I was hired for my first job on Valentine’s Day 1989 at Wal-Mart in Sherman. This was before it was a 24-hour supercenter, when it was in the building that is now Toys-R-Us/Staples/Tractor Supply. I can remember many nights of cleaning nasty restrooms and mopping floors and pushing shopping carts in the pouring rain. And there were many mornings at school that I had to struggle to stay awake in class, particularly during the long working hours of the Christmas season.

Remember the fights at Piss Hill? Not sure how it got that name (its politically correct name was Urination Incline), but this was the place where people would meet to duke it out… always with a large audience. We didn’t have a lot to see around Howe, so we found unusual things to see… the Chicken Tree … Beer Hill … the Glowing Tombstone … the Haunted Bridge on Dripping Springs Road … such an exciting life in a small town.

We would hang out at Midway Mall until closing, and then on to Main Street in Denison. It was socially acceptable … heck, it was expected … that one should simply ‘hang out’ on the weekends, with no particular destination or goal (as adults, we now refer to this as loitering).
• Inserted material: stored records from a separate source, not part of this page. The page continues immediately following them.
Relaxed surfaces of BaSnTeO6 (P312)

Miller indices refer to the conventional cell with roughly a = 5.4 Å, c = 5.8 Å. A slab's termination, or an adsorbate's site, needn't be the most stable one. Unless it was free, the lattice is the bulk crystal's, which may come from another functional.

A (0001) slab (6 Ba, 36 O, 6 Sn and 6 Te atoms), relaxed in r2SCAN:
54
Lattice="5.3519 0 0 0 9.2697 0 0 0 33.1332" pbc="T T F"
Ba 5.288 9.236 8.36
O 3.209 0.043 9.64
O 3.686 2.676 9.575
O 3.83 6.503 9.635
O 1.096 1.695 9.67
O 0.651 4.76 9.684
O 0.96 7.508 9.737
Sn 5.347 3.133 10.712
Te 2.695 1.565 10.783
Te 5.335 6.163 10.782
Sn 2.683 7.685 10.849
O 1.731 2.844 11.844
O 2.085 0.104 11.906
O 4.285 1.736 11.872
O 4.667 4.708 11.879
O 1.549 6.36 11.928
O 4.405 7.438 11.949
Ba 0.005 0.011 13.682
Ba 2.671 4.624 13.676
O 3.302 0.082 15.449
O 1.109 1.74 15.448
O 3.639 2.812 15.449
O 0.625 4.724 15.456
O 3.764 6.361 15.458
O 0.94 7.457 15.458
Te 2.684 1.545 16.565
Sn 0.007 3.09 16.568
Te 5.344 6.18 16.568
Sn 2.669 7.725 16.565
O 2.051 0.089 17.677
O 4.263 1.726 17.675
O 1.736 2.822 17.676
O 4.726 4.717 17.684
O 1.567 6.375 17.685
O 4.389 7.447 17.684
Ba 2.671 4.646 19.451
Ba 0.005 9.259 19.457
O 1.127 1.725 21.205
O 3.623 2.803 21.184
O 0.591 4.739 21.227
O 3.361 0.073 21.254
O 3.743 6.371 21.261
O 0.945 7.479 21.289
Sn 5.344 3.05 22.285
Te 2.693 1.528 22.351
Te 5.332 6.2 22.35
Sn 2.681 7.768 22.421
O 2.025 0.125 23.449
O 1.716 2.873 23.396
O 4.197 1.868 23.498
O 4.818 4.678 23.493
O 1.58 6.33 23.463
O 4.341 7.311 23.558
Ba 2.74 4.601 24.774

A (0001) slab (3 Ba, 18 O, 3 Sn and 3 Te atoms), relaxed in r2SCAN with the first 9 atoms held:
27
Lattice="5.3519 0 0 -2.6759 4.6349 0 0 0 31.3577" pbc="T T F"
Ba 0 0 13.678
O 3.302 0.085 15.453
O 1.099 1.733 15.453
O 3.627 2.817 15.453
Te 2.676 1.545 16.567
Sn 0 3.09 16.567
O 2.05 0.085 17.68
O 4.253 1.733 17.68
O 1.725 2.817 17.68
Ba 0 0 8.036
O 3.233 0.061 9.406
O 1.112 1.805 9.406
O 3.683 2.769 9.406
Te 2.676 1.545 10.602
Sn 0 3.09 10.622
O 1.986 0.08 11.665
O 4.289 1.68 11.665
O 1.752 2.875 11.665
Ba 0 0 19.64
O 3.229 0.065 21.177
O 1.118 1.806 21.177
O 3.681 2.764 21.177
Te 2.676 1.545 22.333
Sn 0 3.09 22.428
O 1.963 0.112 23.372
O 4.273 1.644 23.372
O 1.792 2.879 23.372

A (10-11) slab (3 Ba, 18 O, 3 Sn and 3 Te atoms), relaxed in r2SCAN with the first 9 atoms held:
27
Lattice="5.3519 0 0 2.6759 7.407 0 0 0 25.3611" pbc="T T F"
O 4.726 4.782 11.515
O 3.627 1.854 11.607
Sn 5.352 2.893 12.09
O 1.099 1.175 12.452
Ba 2.676 6.113 12.693
O 1.725 3.591 13
Te 2.676 1.927 13.295
O 3.302 0.145 13.737
O 4.253 2.912 13.846
O 4.961 0.386 8.106
O 6.439 4.857 8.071
Sn 2.702 6.023 8.684
O 3.8 4.245 8.805
Ba 2.834 1.638 8.889
O 4.558 6.577 9.492
Te 5.42 4.856 9.679
O 5.97 3.035 10.131
O 6.991 5.748 10.422
O 3.793 6.162 15.149
O 2.084 1.872 15.19
Sn 5.422 7.385 15.7
O 6.518 5.627 15.928
Ba 5.283 3.243 16.202
O 4.479 0.543 16.718
Te 2.801 6.287 16.743
O 4.281 7.304 17.407
O 3.097 4.724 17.622

A (11-22) slab (6 Ba, 36 O, 6 Sn and 6 Te atoms), relaxed in r2SCAN:
54
Lattice="7.8756 0 0 0 9.2697 0 0 0 28.0475" pbc="T T F"
O 4.024 9.216 8.118
O 2.172 7.187 8.727
O 1.911 2.136 8.971
Ba 0.159 0.265 9.281
Sn 3.697 1.561 9.364
O 5.664 7.514 9.407
Te 3.757 7.799 9.385
O 5.748 1.745 9.632
O 6.264 4.507 9.829
O 3.329 9.187 10.611
Ba 1.679 4.568 10.682
O 3.789 6.404 10.727
O 3.899 3.068 10.763
Sn 5.831 6.151 10.998
Te 5.804 3.092 11.055
O 7.684 2.733 11.38
O 7.807 6.504 11.502
O 0.069 9.187 11.834
O 5.572 4.561 12.274
O 5.592 1.856 12.548
O 5.718 7.508 12.574
Te 7.583 7.707 13.033
Sn 7.565 1.517 13.087
Ba 3.746 9.243 13.238
O 1.589 7.572 13.469
O 1.676 1.742 13.623
O 1.941 4.506 13.769
O 7.152 9.141 14.278
O 7.416 6.377 14.425
O 7.503 2.937 14.579
Ba 5.346 4.608 14.809
Te 1.509 3.072 15.014
Sn 1.527 6.152 14.961
O 3.375 2.873 15.474
O 3.501 6.491 15.499
O 3.52 9.196 15.774
O 1.148 4.552 16.213
O 1.285 1.869 16.545
O 1.408 7.368 16.668
Sn 3.261 1.517 17.05
Te 3.288 7.727 16.993
O 5.304 1.769 17.321
O 5.193 7.703 17.285
O 5.763 4.552 17.437
Ba 7.413 9.203 17.365
O 2.828 9.142 18.219
O 3.344 6.38 18.415
O 3.428 2.879 18.64
Te 5.335 3.164 18.663
Sn 5.396 6.196 18.684
Ba 1.057 4.9 18.766
O 7.182 6.771 19.076
O 6.921 2.552 19.321
O 5.069 4.581 19.929

A (10-12) slab (10 Ba, 60 O, 10 Sn and 10 Te atoms), relaxed in r2SCAN with the first 36 atoms held:
90
Lattice="10.7038 0 0 0 10.9229 0 0 0 28.0866" pbc="T T F"
O 0.626 8.001 11.813
O 5.978 8.001 11.813
Te 0 9.829 11.986
Te 5.352 9.829 11.986
O 4.401 0.574 12.258
O 9.753 0.574 12.258
Ba 0 3.056 12.803
Ba 5.352 3.056 12.803
O 3.627 6.386 12.82
O 8.979 6.386 12.82
O 1.577 10.577 12.832
O 6.929 10.577 12.832
O 1.099 5.466 13.394
O 6.451 5.466 13.394
Sn 0 7.207 13.62
Sn 5.352 7.207 13.62
O 4.726 9.179 13.703
O 10.078 9.179 13.703
O 3.302 4.068 14.265
O 8.654 4.068 14.265
Te 2.676 5.895 14.438
Te 8.028 5.895 14.438
O 1.725 7.564 14.71
O 7.077 7.564 14.71
O 0.951 2.453 15.272
O 6.303 2.453 15.272
O 4.253 6.644 15.283
O 9.605 6.644 15.283
Ba 2.676 10.046 15.255
Ba 8.028 10.046 15.255
O 3.775 1.532 15.845
O 9.127 1.532 15.845
Sn 2.676 3.273 16.072
Sn 8.028 3.273 16.072
O 2.05 5.246 16.155
O 7.402 5.246 16.155
O 9.015 3.498 8.09
O 3.56 3.664 8.116
Ba 0.131 0.527 8.211
O 6.412 2.676 8.523
O 1.007 2.805 8.515
Sn 5.309 4.32 9.015
O 10.184 6.31 8.994
Sn 10.582 4.453 9.076
O 5.057 6.221 9.067
O 2.977 1.099 9.263
O 8.656 1.072 9.358
Te 7.982 2.914 9.596
Te 2.623 2.975 9.618
O 1.693 4.598 10.134
O 7.11 4.55 10.11
Ba 7.923 7.037 10.175
Ba 2.88 6.979 10.259
O 0.941 10.325 10.355
O 6.304 10.251 10.381
O 4.21 3.535 10.581
O 9.56 3.527 10.585
O 9.136 9.404 10.923
O 3.733 9.402 10.997
Sn 7.995 0.203 11.131
Sn 2.688 0.256 11.136
O 7.339 2.131 11.265
O 1.991 2.191 11.313
O 6.038 0.138 16.72
O 0.708 0.171 16.784
Te 0.023 1.979 16.893
Te 5.347 1.952 16.885
O 4.433 3.634 17.157
O 9.699 3.609 17.262
O 3.771 9.265 17.535
Ba 0.012 6.138 17.555
Ba 5.257 6.158 17.562
O 9.174 9.281 17.568
O 1.539 2.767 17.74
O 6.944 2.729 17.755
O 1.178 8.516 17.992
O 6.555 8.529 18.03
Sn 0.12 10.221 18.535
Sn 5.374 10.209 18.48
O 10.032 1.224 18.609
O 4.883 1.27 18.655
Te 2.777 8.769 19.079
Te 8.145 8.831 19.076
O 2.999 6.981 19.323
O 8.41 7.08 19.468
O 7.09 10.347 19.687
Ba 7.953 1.819 19.834
O 1.758 10.205 19.792
O 4.319 9.388 20.027
O 9.574 9.629 20.076

A (2-1-12) slab (6 Ba, 36 O, 6 Sn and 6 Te atoms), relaxed in r2SCAN:
54
Lattice="7.8756 0 0 0 9.2697 0 0 0 26.2104" pbc="T T F"
O 7.441 9.216 7.644
O 1.756 6.638 7.945
O 2.256 2.435 8.186
O 6.745 6.677 8.184
O 6.758 2.738 8.291
Ba 4.101 0.245 8.371
Sn 0.574 1.568 8.467
Te 0.428 7.728 8.522
O 1.621 9.12 9.123
O 5.101 4.494 9.802
Ba 2.429 4.535 9.909
O 4.951 1.786 10.141
Sn 6.261 6.156 10.12
Te 6.394 3.08 10.154
O 4.773 7.606 10.172
O 0.034 7.413 10.348
O 7.872 1.851 10.404
O 7.59 4.573 10.391
O 3.31 9.243 11.826
O 3.026 6.493 12.005
O 6.093 2.956 12.065
O 5.889 6.406 12.136
Te 4.506 7.751 12.108
Ba 0.644 0.015 12.19
Sn 4.577 1.565 12.188
O 3.024 2.937 12.188
O 5.795 9.173 12.41
O 1.466 4.538 13.8
Ba 6.616 4.65 14.02
Sn 2.683 6.2 14.023
O 4.237 7.572 14.023
O 1.372 1.771 14.075
Te 2.754 3.116 14.102
O 1.168 7.591 14.145
O 4.234 1.858 14.205
O 3.95 4.608 14.385
O 7.264 6.486 15.806
O 7.546 9.208 15.819
O 7.227 2.778 15.863
O 2.488 2.971 16.039
Sn 0.999 1.521 16.09
O 2.31 6.421 16.069
Te 0.867 7.715 16.056
Ba 4.832 9.17 16.301
O 2.159 9.128 16.409
O 5.639 4.485 17.087
Te 6.833 3.093 17.688
Sn 6.686 6.203 17.743
Ba 3.16 4.88 17.84
O 0.503 7.373 17.919
O 0.516 2.042 18.026
O 5.005 7.07 18.024
O 5.505 2.004 18.266
O 7.695 4.581 18.567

We would terrorize Mazzio’s Pizza on Friday nights after the football games – that is, until we were banned from there by the Sherman Police Department.

We had some great teachers in Howe, though they were completely unappreciated by their students. We gave Pat Stewart such a hard time in computer class, and Mrs. Cordell provided to be an endless source of entertainment. I don’t think I’ll ever find a cooler English teacher than Dan Welborn – somehow, we had an all-guys English class my Freshman year, and certainly took advantage of it. We had so much fun that year, Mr. Welborn quit teaching at the end of the year and became a long-haul truck driver, or so I heard. Bill Martin (aka Mr. Bill, but only for the upperclassmen) was great, I can remember the subtitled Spanish movies that he’d show us while he held up a piece of paper in front of the TV to try to cover up the bad words. The constant rivalry between Mr. Macon and Mrs. Mullins was always fun, especially when they were assigned to adjoining classrooms. But possibly the greatest of all was teacher/Hollywood actor Norman Bennett. Such a mild-mannered guy, but I saw him once lose his temper at a group of students who were cheering on a girl fight in the Freshman hallway. And only Mr. Bennett could get away with saying the ‘S word’ while speaking in front of an assembly of the entire student body, faculty, parents, and school board.

I recall the collapse of the Soviet Union, and the fall of the Berlin wall. The (first) Gulf War broke out during January of my senior year, and I remember wondering whether I would go.

I remember very well the night we graduated in May of 1991. It had rained torrentially all day (I heard there was some guy building a boat and gathering pairs of animals in the south parking lot). The graduation ceremony went well, and we all went outside to perform the traditional tossing of the hats. Everyone huddled under the awning for a few minutes until a few brave souls stepped out into the downpour. One of my greatest memories of high school (I wish I had a photo of this) was the entire 1991 graduating class standing in the pouring rain in front of the auditorium, tossing hats and hugging and shaking hands. That was a great moment.

Howe High School was probably not the most exciting place to go to high school. There may have been more educational opportunities at a larger or richer district. But as for me, I wouldn’t trade a single memory from my years at Howe. It was a great place to learn and grow up.